6/15/10

The Oil Spill and the Man on the Moon

Everyone has heard this by now: "How is it that we can put a man on the moon but not plug a hole in the ocean?" Or some variant thereof.
I am utterly tired of hearing this. Not only is it irrelevant but it is poorly phrased. This analogy calls out for a corrective response rather than an actual answer. My counter to this question is: "That is misguided. Indeed we can put a man on the moon--but if something were to go wrong with his ship, how likely would we be that we could save him? Or would we most likely find ourselves in a situation similar to the one we are in now involving the Gulf of Mexico. What both of these feats--getting to the moon, drilling a mile underwater--have in common is that they represent typically human endeavors of being able to reach or get to some metaphorical (or literal) great height and have no idea how to get down. Our technology mirrors our teleology--to expand, to go outward, to explore ever further. It does not grow at a cautious pace, but rather in clumsy steps, some more ambitious than others, and some leading to a trip or major fall. The point is that having the technology to get to the moon does not entail that we have the technology to deal with a prolonged or abnormal situation of any kind on the moon.

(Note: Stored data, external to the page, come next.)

SnPbGe6Se6Te2 (Pm)

SnPbGe6Se6Te2 was derived from SnGe3Se3Te (R3m; itself made from GeSe by substitution) by replacing 50% of the Sn by Pb in an ordered pattern.

Method
The geometry is from PBEsol (VASP, 500 eV cutoff) under symmetry constraints. Single-point runs followed with the hybrid HSE06 (VASP). Values from the machine-learned potential MACE-MPA-0 follow a separate relaxation.

Computing times, on virtual CPUs of a shared Intel Xeon server
Method | k-points | One run
PBEsol (VASP) | 6×4×2 | 3.1 min on 4 CPUs
r2SCAN (VASP) | 6×4×2 | 3.7 min on 8 CPUs
rMS-RPBEl (VASP) | 6×4×2 | 13 min on 2 CPUs
B1WC (VASP) | 4×2×1 | 3.1 min on 16 CPUs
HSE06 (VASP) | 4×2×1 | 4.2 min on 16 CPUs
MACE-MPA-0 | n/a | under 1 s on 1 CPU
One run is the wall time to compute the 16-atom cell from scratch, at fixed geometry with those k-points, plus any analysis of its bands, orbitals and charges, which differs between methods.

Spin-orbit coupling is left out of the properties listed below, though the crystal holds Pb and Te.

Properties
Property | Method and value
Band gap (eV) | PBEsol gives 0.17, HSE06 gives 0.38
Formation energy (eV/atom) | PBEsol gives −0.246, MACE-MPA-0 gives −0.247
Volume per atom (Å³) | PBEsol gives 24.27, MACE-MPA-0 gives 26.12
Bulk modulus (GPa) | MACE-MPA-0 gives 29

The PBEsol gap is so narrow that the bands may be crossed or inverted. The hybrid B1WC in the program VASP disagrees on the band gap, giving 0.71 eV.

Stability
At 0 K, MACE-MPA-0 finds no imaginary vibration in a supercell of 32 atoms.

Structure
The crystal is monoclinic, Pm (No. 6), with a = 7.028 Å, b = 4.054 Å, c = 13.828 Å, β = 99.7°. Its sites are Ge 1a (0.006, 0, 0.0176), 1b (0.507, 1/2, 0.0141), 1a (0.750, 0, 0.2466), 1b (0.249, 1/2, 0.2455), 1b (0.991, 1/2, 0.4769), 1a (0.493, 0, 0.4775); Se 1b (0.882, 1/2, 0.1465), 1a (0.381, 0, 0.1465), 1a (0.123, 0, 0.3783), 1b (0.627, 1/2, 0.3773), 1a (0.862, 0, 0.6087), 1b (0.375, 1/2, 0.6064); Pb 1a (0.244, 0, 0.7311); Sn 1b (0.741, 1/2, 0.7268); Te 1b (0.132, 1/2, 0.9012), 1a (0.635, 0, 0.8989).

Tetragonal Ba5Ni2CrO10 from first principles

The starting structure is that of Sr5Ni2BiO10 (I4/mmm), with Bi replaced by Cr, and Sr replaced by Ba.

VASP relaxed the atoms and the lattice in PBE+U, with PBE PAW potentials (O, Cr_pv, Ni_pv, Ba_sv_GW), a 520 eV cutoff, Gaussian smearing of 0.05 eV, U = 3.7 eV on Cr d, U = 6.2 eV on Ni d and 4×4×4 k-points along the computed cell's own vectors. r2SCAN was run once at that geometry, with no U, from the same starting spins. Its potential for Cr has the 3p shell in the core. The spins are collinear and spin–orbit coupling is left out, so no moment has an orbital part. An atom's moment is the part within a sphere round it, so the atoms' moments needn't add up to the cell's. In a test, such moments on V to Ni lay typically 0.2 to 0.4 μB from measured ordered moments. In a test, a search of spin orders like the one below ended with antiparallel spins for three in four known antiferromagnets, and with parallel ones for seven in eight ferromagnets.

Computing times, on virtual CPUs of a shared Intel Xeon server
Method | k-points | Work | Runs | Total CPU time
PBE+U (VASP) | 4×4×4 | 1 cell of 18 atoms, relaxed | 12 | 7.7 h
r2SCAN (VASP) | 4×4×4 | 1 cell of 18 atoms, fixed geometry | 1 | 53 min
A total includes any relaxation, mostly from another method's geometry, and further runs for band edges, spin states, other properties or references, whose cells and meshes can differ.

A machine-learned potential finds that the relaxed structure, once disturbed, distorts and gains about 203 meV per atom or more. In a metal, r2SCAN tends to overstate moments. The PBE+U formation energy is against the pure elements, each relaxed by the same method but with no U on Cr or Ni. It includes the fitted corrections of Wang et al. (2021) that the Materials Project uses: −0.687 eV for each O, −1.999 eV for each Cr and −2.541 eV for each Ni. In a test on known compounds, such values lay typically 0.05 eV per atom from measured enthalpies, and over 0.18 in one case of ten. It doesn't show whether the crystal is stable against other compounds.

Net spin moment of the 18-atom cell: PBE+U gives 4.00 μB, r2SCAN gives 4.25 μB
Formation energy: PBE+U gives −2.200 eV/atom
Volume: PBE+U gives 16.19 Å³ per atom

In PBE+U the state given has parallel spins, and no gap or one of under 0.1 eV. Its spins started with sizes of 4 μB on Cr and 3 μB on Ni. The crystal was first relaxed from a start with parallel spins, and two other patterns of signs were then tried at that geometry. The first state is the one given. The nearest other had antiparallel spins that don't cancel, with a net moment of 0.26 μB for this cell, and lay 3 meV per atom of Cr or Ni above it. So small a difference leaves the true order open. The relaxation kept the symmetry of the atoms and their starting spins. Any distortions of under 0.02 Å were then averaged out.

The crystal is tetragonal, I4/mmm (No. 139), with a = 5.537 Å, c = 19.007 Å. These and the sites are of the conventional cell, and the computed one has 18 atoms.

Element | Site | Position | Spin moment in PBE+U (μB) | Spin moment in r2SCAN (μB)
O | 8f | 1/4, 1/4, 1/4 | −0.17 | −0.04
O | 4e | 0, 0, 0.1335 | −0.09 | 0.06
O | 4e | 0, 0, 0.4090 | −0.20 | −0.20
O | 4c | 0, 1/2, 0 | −0.14 | −0.11
Cr | 2b | 0, 0, 1/2 | 2.56 | 2.49
Ni | 4e | 0, 0, 0.2375 | 1.52 | 1.15
Ba | 2a | 0, 0, 0 | −0.01 | 0.01
Ba | 8g | 0, 1/2, 0.1468 | 0.00 | 0.00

Ti3MoN4 (Cmmm)

The starting structure is that of TiN (Fm-3m), with 1/4 of the Ti replaced by Mo in one ordered arrangement.

We optimised the atoms and lattice with plane-wave PBEsol in our DFT code, keeping the symmetry. For comparison we relaxed it with the machine-learned potential PET-OMat-S.

Computing times, on virtual CPUs of a shared Intel Xeon (Granite Rapids) server
Method | k-points | One run
PBEsol (our DFT code) | 8×8×13 | 75 s on 1 CPU
SCAN (VASP) | 8×8×13 | not given
PET-OMat-S | n/a | under 1 s on 1 CPU
One run is the wall time to compute the 8-atom cell from scratch, at fixed geometry with those k-points, plus any analysis of its bands, orbitals and charges, which differs between methods.

A machine-learned potential finds that this structure, once disturbed, distorts and gains at least 12 meV per atom. The density of states is a broadened average over interpolated bands, and can be 20% or more from the value at the Fermi level itself.

The crystal is orthorhombic, Cmmm (No. 65), with a = 5.978 Å, b = 8.447 Å, c = 2.982 Å. Its sites are N 4g (0.259, 0, 0), 4j (0, 0.255, 1/2); Ti 4e (1/4, 1/4, 0), 2c (0, 1/2, 1/2); Mo 2d (0, 0, 1/2).

Property | PBEsol | PET-OMat-S
Formation energy (eV/atom) | −1.543 | −1.394
Volume per atom (Å³) | 9.41 | 9.73
Bulk modulus (GPa) | n/a | 287
Density of states at E_F (states/eV per atom) | 0.42 | n/a
Highest phonon at Γ (cm⁻¹) | 618 | 577

It has no band gap in PBEsol, and the states at the Fermi level are mainly Ti d and Mo d.

At 0 K, PBEsol finds it unstable, with imaginary vibration at the zone centre (down to 94i cm⁻¹).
Crystal record: Ba2HfPbO6 (I4/m)

This crystal was built from Ba2ZrPbO6 (I4/m; itself made from BaZrO3 by substitution) by replacing Zr by Hf.

Structure relaxed by PBEsol in our DFT code. Also run on that structure: the hybrid HSE06 (VASP) and r2SCAN (our DFT code). Relaxed separately: the machine-learned potential SevenNet-l3i5.

Computing times, on virtual CPUs of a shared Intel Xeon (Granite Rapids) server
Method | k-points | One run
PBEsol (our DFT code) | 6×6×6 | 26 s on 1 CPU
r2SCAN (our DFT code) | 6×6×6 | 41 s on 1 CPU
HSE06 (VASP) | 3×3×3 | not given
SevenNet-l3i5 | n/a | under 1 s on 1 CPU
One run is the wall time to compute the 10-atom cell from scratch, at fixed geometry with those k-points, plus any analysis of its bands, orbitals and charges, which differs between methods.

Spin-orbit coupling is left out of the properties listed below, though the crystal holds Pb. A static permittivity above about 25 can be sensitive to the pseudopotentials for Ba and Hf. Programs then differ by 10 to 40%, and two that agree can share an error.

The crystal is tetragonal (I4/m). Its primitive cell in POSCAR format:
Ba2HfPbO6
1.0
-2.9644 2.9644 4.2362
2.9644 -2.9644 4.2362
2.9644 2.9644 -4.2362
O Hf Ba Pb
6 1 2 1
Direct
0.756 0.756 0
0.244 0.244 0
0.2093 0.7209 0.9302
0.7907 0.2791 0.0698
0.7209 0.7907 0.5117
0.2791 0.2093 0.4883
0 0 0
0.75 0.25 0.5
0.25 0.75 0.5
0.5 0.5 0

Property | Method and value
Band gap (eV) | PBEsol gives 2.28, HSE06 gives 3.75, r2SCAN gives 2.78
Formation energy (eV/atom) | PBEsol gives −2.605, SevenNet-l3i5 gives −2.545
Volume per atom (Å³) | PBEsol gives 14.89, SevenNet-l3i5 gives 15.59
Mean static permittivity | PBEsol gives 30.5
Bulk modulus (GPa) | SevenNet-l3i5 gives 134
Harmonic-mean electron mass (m_e) | PBEsol gives 0.387, r2SCAN gives 0.394

In PBEsol the gap is direct; the valence edge is mainly O p; the conduction edge is mainly Pb s, O p and Hf d.

At 0 K, PBEsol finds a vibration that is very soft or unstable, though PBEsol in the program VASP finds no imaginary vibration at the zone centre.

Computed properties of ZnIn2P2Br2 (R3m)

The starting structure is that of ZnIn2S4 (R3m), with S replaced by equal parts of P and Br in one ordered arrangement.

The geometry is from rVV10 (our DFT code, 420 eV cutoff) under symmetry constraints.

Computing times, on virtual CPUs of a shared Intel Xeon (Granite Rapids) server
Method | k-points | One run
rVV10 (our DFT code) | 9×9×9 | 2.8 min on 6 CPUs
r2SCAN (our DFT code) | 9×9×9 | 5.3 min on 2 CPUs
One run is the wall time to compute the 14-atom cell from scratch, at fixed geometry with those k-points, plus any analysis of its bands, orbitals and charges, which differs between methods.

A machine-learned potential finds that this structure, once disturbed, distorts and gains at least 132 meV per atom. The density of states is a broadened average over interpolated bands, and can be 20% or more from the value at the Fermi level itself. The formation energy's elemental references include the Br2 molecule and orthorhombic P. The geometry comes from the rVV10 functional, which tends to make lattice constants too large, by up to about 3%.

Property | rVV10
Formation energy (eV/atom) | −0.359
Volume per atom (Å³) | 28.55
Density of states within 0.4 eV of E_F (states/eV per atom) | 0.30

It has no band gap in rVV10, and the states at the Fermi level are mainly P p. Local-orbital LDA in the program SIESTA disagrees on the volume per atom, giving 26.39 Å³.

data_ZnIn2P2Br2
_symmetry_space_group_name_H-M 'R3m'
_symmetry_Int_Tables_number 160
_cell_length_a 4.101
_cell_length_b 4.101
_cell_length_c 82.322
_cell_angle_alpha 90
_cell_angle_beta 90
_cell_angle_gamma 120
loop_
_atom_site_label
_atom_site_fract_x
_atom_site_fract_y
_atom_site_fract_z
P1 0 0 0.4589
P2 0 0 0.7091
P3 0 0 0.5379
P4 0 0 0.0104
Zn1 0 0 0.5101
Zn2 0 0 0.6793
Br1 0 0 0.6395
Br2 0 0 0.907
Br3 0 0 0.1626
Br4 0 0 0.0797
In1 0 0 0.1146
In2 0 0 0.9501
In3 0 0 0.3879
In4 0 0 0.2168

Likewise, we have the technology to drill for oil in the deepest water, but that does not entail that we have the technology to deal with a prolonged or abnormal situation of any kind on the seabed."
Now, whether we should regulate ourselves so that technology grows at a more cautious pace, is another question entirely.

1 comment:

  1. regulation? pshaw, rather p-fucking-shaw.

    to update a favorite phrase ... "i'm just drilling here man!"